Because of this, when the 21st November 1977 it was ordered the construction of a cruiser provided with a through flight deck (in imitation of the British Invincible class), it was expected that the air wing would be formed by helicopters, for the V/STOL aircraft seemed unaffordable so far. However being contemporary, this project presented notable differences with the British one, for having a smaller displacement it posed a superior offensive capacity as well as a similar or superior defensive capability. In turn, the air wing and the hangar are smaller and amphibious capability is inexistent. Regarding the ski-jump, very important in this kind of ships, the inclination is lesser (6.5 degrees versus the 12 which are usual), which limits the payload of fixed-wing aircraft.

Giuseppe Garibaldi aircraft carrier cruiser in 1990
The Giuseppe Garibaldi has an overall length of 180 meters, a beam of 33 meters, a draught of 6.7 meters and a standard displacement of 10100 tonnes, reaching 13850 tonnes at full load. She is propelled by four gas turbines LM-2500 actuating on two shafts through a COGAG arrangement, developing 80000 horsepower and allowing a top speed of 30 knots, while operational range is about 7000 nautical miles at 20 knots. The complement comprises 630 crewmen, 100 of them belonging to the air wing.

The armament in the Giuseppe Garibaldi is, leaving apart the Soviet/Russian designs, the most powerful one in ships of her class, which indicates that the project was made in a moment in which the ideas about what to do were not very clear. It comprises four antiship missiles OTO-Melara Teseo Mk 2 (removed in 2003), two octuple launchers for antiaircraft missiles Aspide (being carried a total of 48 missiles), six 40-millimeter 70-caliber cannons installed in three twin mountings Breda and two triple launchers for 324-millimeter antisubmarine torpedoes Mk 46, which were being replaced by the national model A-290.

The Giuseppe Garibaldi was the only aircraft carrier in the western navies armed with antiship missiles. The Teseo Mk 2 is a subsonic missile (0.9 Mach) with a range of 180 kilometers and a 160-kilogram warhead, later replaced by the Mk 3, with a range of 300 kilometers and a 210-kilogram warhead. However in 2003 the surface-to-surface missile system was suppressed to improve the flight deck and satellite communications. We can see the launchers installed astern in the first photograph above (six launchers instead of four, however).
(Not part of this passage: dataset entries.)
Q: What does r2SCAN-D4/SMD//B3LYP-D4 with 12 explicit outer waters give for the aqueous equilibrium [Si(OH)4] + HF ⇌ [SiF(OH)3] + H2O (remark: not checked against measurements, and ωB97M-V/SMD's mean absolute error on binding constants is 1.8 log units)?
A: The common logarithm of the reaction equilibrium constant at 25 °C is 1.5.

Q: What does rev-vdW-DF2 give for CH<sub>3</sub>CH<sub>2</sub>C* dissociation to CH<sub>3</sub>CHC* + H* over ε-TaN(10-11) with N termination (remark: not checked against measurements)?
A: The reaction energy at infinite separation of the adsorbed species is -0.44 eV.

Task: estimate the r2SCAN ΔSCF result for a Hf atom (bonded to 5 O at 2.00 to 2.28 Å and 1 N at 2.12 Å; bonded to the added N; 2.9 Å into the amorphous HfO2 from the electrode's outer plane) at interstitial N (2.1 Å into the amorphous HfO2 from the electrode's outer plane) in a stack of a-HfO<sub>2</sub>/a-SiO<sub>2</sub> between TiN(001) electrodes with 1.7 extra O atoms per nm² (remark: atoms' shifts narrowly missed their lab check; one small model of the interface; includes a wider rearrangement of the stack; without the defect, a final state screened by an electron from the metal, up to 1 eV under the poorly screened one; the frozen core made Hf's shifts 21% too large in test molecules).
Answer: ΔE<sub>B</sub>(Hf 4f) relative to the same atom in the defect-free system -0.19 eV

Q: What does r2SCAN+rVV10 give for atomic Cl adsorbed on diamond(100)-(2×1), with one H on each dimer atom (coverage of 0.99 × 10¹⁴ cm⁻²) (remark: the gap nearly closes, so it's sensitive to the cell and method)?
A: The slab deformation energy is 0.05 eV, the interaction energy of the deformed adsorbate and surface is -0.99 eV, the adsorption energy contribution from nonlocal vdW correlation is -0.11 eV, the ZPE change on adsorption is 0.01 eV and the highest adsorbate harmonic frequency is 121 cm-1.

Task: estimate the HSE06 on r2SCAN geometries result for an O atom (bonded to 3 Ga; 3.57 Å from the defect) at interstitial H (charge -1; as a hydroxyl; nearest metals Ga at 2.0 Å, Ga at 2.5 Å, Ga at 2.5 Å, Ga at 3.1 Å and Ga at 3.7 Å) in amorphous Ga2O3 (remark: such values missed their lab check; a learned potential made the glass; metals trap two of the electrons, and in HSE06 such forms are almost never as stable as charge +1).
Answer: ¹⁷O QCC (C_Q) 4.55 MHz

Q: What does r2SCAN + a wind-force scattering model give for the jump of one host Al atom into a neighboring Al vacancy in ZrAl in Cmcm (2.64 Å jump with fractional vector 0, -0.14, 0.5) (remark: this method missed its lab check; not relaxed in its magnetic state; its sign is often wrong in transition metals)?
A: The wind effective valence times resistivity, K, with the current parallel to the atomic jump (negative sign for a wind force along the electron flow) is -147 micro-ohm cm, the electron-wind force coefficient K, Z<sub>wind</sub> × ρ, b-axis current (minus sign means driven along the electron flow) is -92 micro-ohm cm and the K (= ρ·Z<sub>wind</sub>, j ∥ c, negative along the electron flow) is -176 micro-ohm cm.

Task: estimate the harmonic transition-state theory on rev-vdW-DF2 result for the surface reaction N<sub>2</sub>H<sub>4</sub>* + O* ⟶ NH<sub>2</sub>NH* + OH* on the W(110) slab (remark: this method missed its lab check on barriers; the barrier may be too low, as DFT didn't follow the whole path).
Answer: log10 k<sub>fwd</sub> (s⁻¹ per site, unit coverages) at 200 °C 7.4, log10 k<sub>fwd</sub> (s⁻¹ per site, unit coverages) at 300 °C 8.3, log10 k<sub>fwd</sub> (s⁻¹ per site, unit coverages) at 400 °C 9.0 and base-10 logarithm of the per-site reverse rate constant in s⁻¹ at 300 °C and unit coverages 8.0

Q: What does transition-state theory on ωB97M-V//r2SCAN+rVV10 give for the reaction SiHCl3(g) → SiHCl2* + Cl* (dissociative adsorption; SiHCl2 goes to the C atom and Cl to the Si atom) at two bonded surface atoms (bare Si and bare C) on otherwise H-covered 4H-SiC(11-20) (1.07 nm² supercell) (remark: r2SCAN+rVV10 missed its lab check on barriers)?
A: The base-10 logarithm of the per-site rate (s⁻¹, per free site) of barrier crossing from the gas at 1 Torr and 1100 °C is 2.7, the base-10 logarithm of the per-site rate (s⁻¹, per free site) of barrier crossing from the gas at 1 Torr and 1350 °C is 2.5, the base-10 logarithm of the per-site rate (s⁻¹, per free site) of barrier crossing from the gas at 1 Torr and 1600 °C is 2.4, the log10 k<sub>ads</sub>→TS (k in s⁻¹) at 1100 °C is 11.3, the log10 k<sub>ads</sub>→TS (k in s⁻¹) at 1350 °C is 11.4 and the log10 k<sub>ads</sub>→TS (k in s⁻¹) at 1600 °C is 11.4.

Calculated properties

With r2SCAN+rVV10, we obtain for a (011)-oriented surface of As4PdSe8Tl2 (P-1) an ionization energy of 5.38 eV.

Calculations on Li5Os6ReRh6 (P3m1) with a learned potential, on a structure that the potential relaxed and DFT didn't yield an equilibrium volume V_0 from ML force field relaxation only (no DFT relaxation) of 13.65 A^3/atom, a MLIP formation energy (MLIP-relaxed structure, no DFT relaxation) of -0.048 eV atom⁻¹ and a MLIP energy above competing phases (MLIP-relaxed structure, no DFT relaxation) of 44 meV atom⁻¹.

Calculations on Ag2NiO6Te (Imma) with r2SCAN+U yield an E_form of -0.72 eV atom⁻¹.

Calculations on the (201) surface of CuPd3O4 (Cmmm) with r2SCAN+rVV10 yield a surface energy per unit area of 1.31 J/m².

With HSE06, we obtain for MgAl14O18(NO3)2(OH)6 (R-3) a calculated direct band gap of 2.85 eV.

With HSE06, we obtain for BaO6SnTe (P312) an a-axis lattice thermal conductivity at 300 K (BTE, HSE06) of 8.31 W/mK, a phononic thermal conductivity κ_ph parallel to the crystallographic b axis at 300 K from the BTE at the HSE06 level of 8.31 W/mK, a phonon thermal conductivity along c at 300 K from Boltzmann transport calculations with the HSE06 hybrid functional of 3.85 W/mK, a phonon mean free path at 50% cumulative lattice thermal conductivity at 300 K (BTE, HSE06) of 30.6 nm, a Tr(κ_L)/3 of the isotope-pure crystal at 300 K from the phonon Boltzmann equation with HSE06 of 6.93 W/mK and a fraction of the scattering of heat-carrying phonons arising from four-phonon (4ph) processes in an HSE06 Boltzmann transport calculation at 300 K of 8.4 %.

With r2SCAN+rVV10, we obtain for Cs2Ge2Te5 (P213) a modulus of elasticity in shear of 4 GPa and an elastic modulus (E) of 11 GPa.

With r2SCAN+rVV10, we obtain for GaKO2 (Ima2) a ρ of 3.85 g/cm3 and a cohesive energy of the solid of 4.45 eV atom⁻¹. Experimentally, GaKO2 (Pbca) has a density of 3.78 g/cm³.

With r2SCAN, from the Fermi surface, we obtain for Hf3V (Cmcm) an average unscreened plasma frequency of 2.11 eV.

Calculations on InO6Sc3 (Pcca) with r²SCAN yield a ρ of 4.70 g/cm3, an energy relative to the most stable decomposition products of 19 meV atom⁻¹ and a cohesive energy of the solid of 6.49 eV atom⁻¹.

Calculations on BaGa2La2O8Pb (P-1) with r²SCAN yield a volume per atom of 15.3 A^3/atom.

With PBEsol, we obtain for LaScPd2SnTe (P-4m2) a bulk modulus of 89 GPa.

With Boltzmann equation in r2SCAN, we obtain for NdGd3Ge4O14 (R-3m) (temperature: 300) (remark: without scattering by spins) an average lattice thermal conductivity at 300 K (r2SCAN) of 4.4 W/mK, a smallest eigenvalue of the κ_L tensor at 300 K (r2SCAN-BTE) of 4.24 W/mK and a highest-to-lowest directional ratio of lattice thermal conductivity κ_l at 300 K obtained by solving the BTE with r2SCAN force constants of 1.12.

With r2SCAN+rVV10, we obtain for BaCu2O4 (Fmmm) a volume per atom of 15.3 A^3/atom.

With Boltzmann equation in r2SCAN+U, we obtain for KNaNi2O4 (C2/m) a wave-like tunneling fraction of the lattice thermal conductivity at 300 K from the Boltzmann transport equation with r2SCAN+U of 2.00 % and a mean relative phonon linewidth at 300 K (BTE, r2SCAN+U) of 1.90 %.

With r2SCAN+rVV10, we obtain for GeMg2P2Se (I-4m2) a volume per atom of 23.1 A^3/atom.

Calculations on Ba2ZnN2 (I4/mmm) with Boltzmann equation in r2SCAN yield a fractional contribution of intermode tunnelling to κ_ph at T = 300 K from the phonon Boltzmann equation in r2SCAN of 6.48 %, a highest-to-lowest directional ratio of lattice thermal conductivity κ_l at 300 K obtained by solving the BTE with r2SCAN force constants of 1.23, a smallest eigenvalue of the κ_L tensor at 300 K (r2SCAN-BTE) of 2.65 W/mK, an average frequency-normalised phonon linewidth at 300 K (Boltzmann transport, r2SCAN) of 4.32 % and an average lattice thermal conductivity at 300 K from the Boltzmann transport equation with r2SCAN of 2.86 W/mK.

Calculations on CsAlSeS (P21/c) with r²SCAN yield a volume per atom of 33.1 A^3/atom.

With r²SCAN, we obtain for C2FeU (P4/nmm) (no spin) a volume per atom of 10.9 A^3/atom.

With r²SCAN, we obtain for IrRuScTi (F-43m) a ρ of 10.39 g/cm3, an energy relative to the most stable decomposition products of 48 meV atom⁻¹, a cohesive energy of the solid of 6.46 eV atom⁻¹ and a D(E_F) of 0.11 per eV per atom.

With r²SCAN, we obtain for Ca2N4Y3 (R-3m) (spin-orbit: if heavy) a phonon-limited resistivity at 300 K along the most conductive direction (r2SCAN, with any spin-orbit correction) of 8.37 μΩ·cm, a maximum-to-minimum directional resistivity ratio from r2SCAN with any spin-orbit coupling correction of 225.16, a phonon-limited resistivity at 77 K from the Ziman formula (r2SCAN, including any spin-orbit correction) of 0.85 μΩ·cm, a phonon-limited TCR at 300 K (r2SCAN, including any SOC correction) of 0.429 % per K, a Drude momentum relaxation time of electrons at 300 K in r2SCAN, with any spin-orbit coupling correction included of 108.7 fs and a plasma frequency (r2SCAN, with any SOC correction) of 1.90 eV.

Calculations on Bi3LaSr3 (R3c) (temperature: 300) with Boltzmann equation in r2SCAN+rVV10 yield an average lattice thermal conductivity at 300 K from the Boltzmann transport equation with r2SCAN of 1.29 W/mK, a smallest eigenvalue of the κ_L tensor at 300 K (r2SCAN-BTE) of 1.21 W/mK, a highest-to-lowest directional ratio of lattice thermal conductivity κ_l at 300 K obtained by solving the BTE with r2SCAN force constants of 1.21, an average frequency-normalised phonon linewidth at 300 K (Boltzmann transport, r2SCAN) of 1.55 % and a fractional contribution of intermode tunnelling to κ_ph at T = 300 K from the phonon Boltzmann equation in r2SCAN of 11.29 %.

Calculations on GeRb (P-43n) with HSE06 yield a calculated direct band gap of 1.68 eV.

With Boltzmann equation in PET-MAD, on a structure that the potential relaxed and DFT didn't, we obtain for InK5Se4 (Pbca) (temperature: 300) a relative weight of the Wigner coherence term in κ_lat at 300 K (BTE with an ML interatomic potential) of 52.80 %, a four-phonon scattering fraction for heat-carrying phonons at 300 K (BTE, MLIP) of 10.2 %, a Λ_50 at 300 K (phonon BTE, MLIP) of 11.8 nm, a lattice thermal conductivity along the a axis at 300 K from the Boltzmann transport equation with a machine learning interatomic potential of 0.38 W/mK, a MLIP-BTE κ_l ∥ b at 300 K of 0.41 W/mK and a c-axis lattice thermal conductivity at 300 K from the Boltzmann transport equation with a machine-learned potential of 0.39 W/mK.

Calculations on CoNi3 (P63/mmc) with r²SCAN yield a volume per atom of 10.6 A^3/atom.

With r²SCAN, we obtain for Ga2GeN4O3Sn2 (P63/mmc) an E_form of -0.72 eV atom⁻¹.

Calculations on F6MnPd2 (C2/m) with r2SCAN+U (remark: the magnetic order is undecided) yield a largest atom-resolved magnetic moment of 4.17 μB, a magnetization of 0.00 T and a magnetic energy difference ΔE = E_other − E_FM (lowest-energy other order) of -59.2 meV per magnetic atom.

Calculations on a (110)-oriented surface of BC2ClF12OS (P1) with r2SCAN+D4 yield a surface energy per unit area of 0.07 J/m².

Calculations on P4Th3 (I-43d) with HSE06 yield a calculated electronic band gap of 0.67 eV. Experimentally, P4Th3 (I-43d) has a band gap of 0.44 eV (experimental value quoted from Schoenes et al.).

With r2SCAN+rVV10, we obtain for α-Al2S4Zn an E_form of -1.22 eV atom⁻¹.

Calculations on Ba3C (P63/mcm) with r2SCAN+D3 yield an E_form of 0.27 eV atom⁻¹.

With phonons alone in r2SCAN, at 300 K, we obtain for CaY2Cu15 (P6/mmm) (spin-orbit: if heavy) a ρ_ph(300 K) from r2SCAN with any SOC correction of 9.94 μΩ·cm and a r2SCAN electron mean free path at 300 K, including any spin-orbit correction of 11.5 nm.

The Aspide is a missile with a semiactive radar seeker, a range of up to 13 kilometers, a speed reaching Mach 2.5 and effectiveness from 15 to 5000 meters of altitude. Another part of the antiaircraft/antimissile system are the three twin mountings Breda; each cannon has a rate of fire of up to 300 rounds per minute, with a range of up to 12.5 kilometers in antiship fire and 4 kilometers in antiaircraft fire. The RTN 30X, monopulse device operating in I band (8-10 GigaHertz), is the fire control radar associated to the Aspide and the Breda; there are three of these devices in the Giuseppe Garibaldi: two on the fore top of the isle and another one just behind the cannon mounting astern, visible in the photograph below.

SAM Aspide launcher
Breda 76-millimeter cannon mounting
Giuseppe Garibaldi aircraft carrier cruiser after 2003
The air wing comprises a maximum of sixteen STOVL aircraft AV-8B Harrier II or eighteen helicopters SH-3D Sea King, but generally is a mix of both. It is remarkable that the first STOVL aircraft did not operate in this ship until December 1994, which meant a delay of a dozen years in respect of the Spanish, British and American counterparts. The two elevators, of internal type, are located just before and after the large isle. On the other hand, this superstructure houses the Combat Information Center (CIC), which is the most important service in a modern warship, in a place rather exposed to missile impacts. Installed on both flanks of the isle, the ESM/ECM device Nettuno SQL-732 provides wide cover against the detection from enemy radars.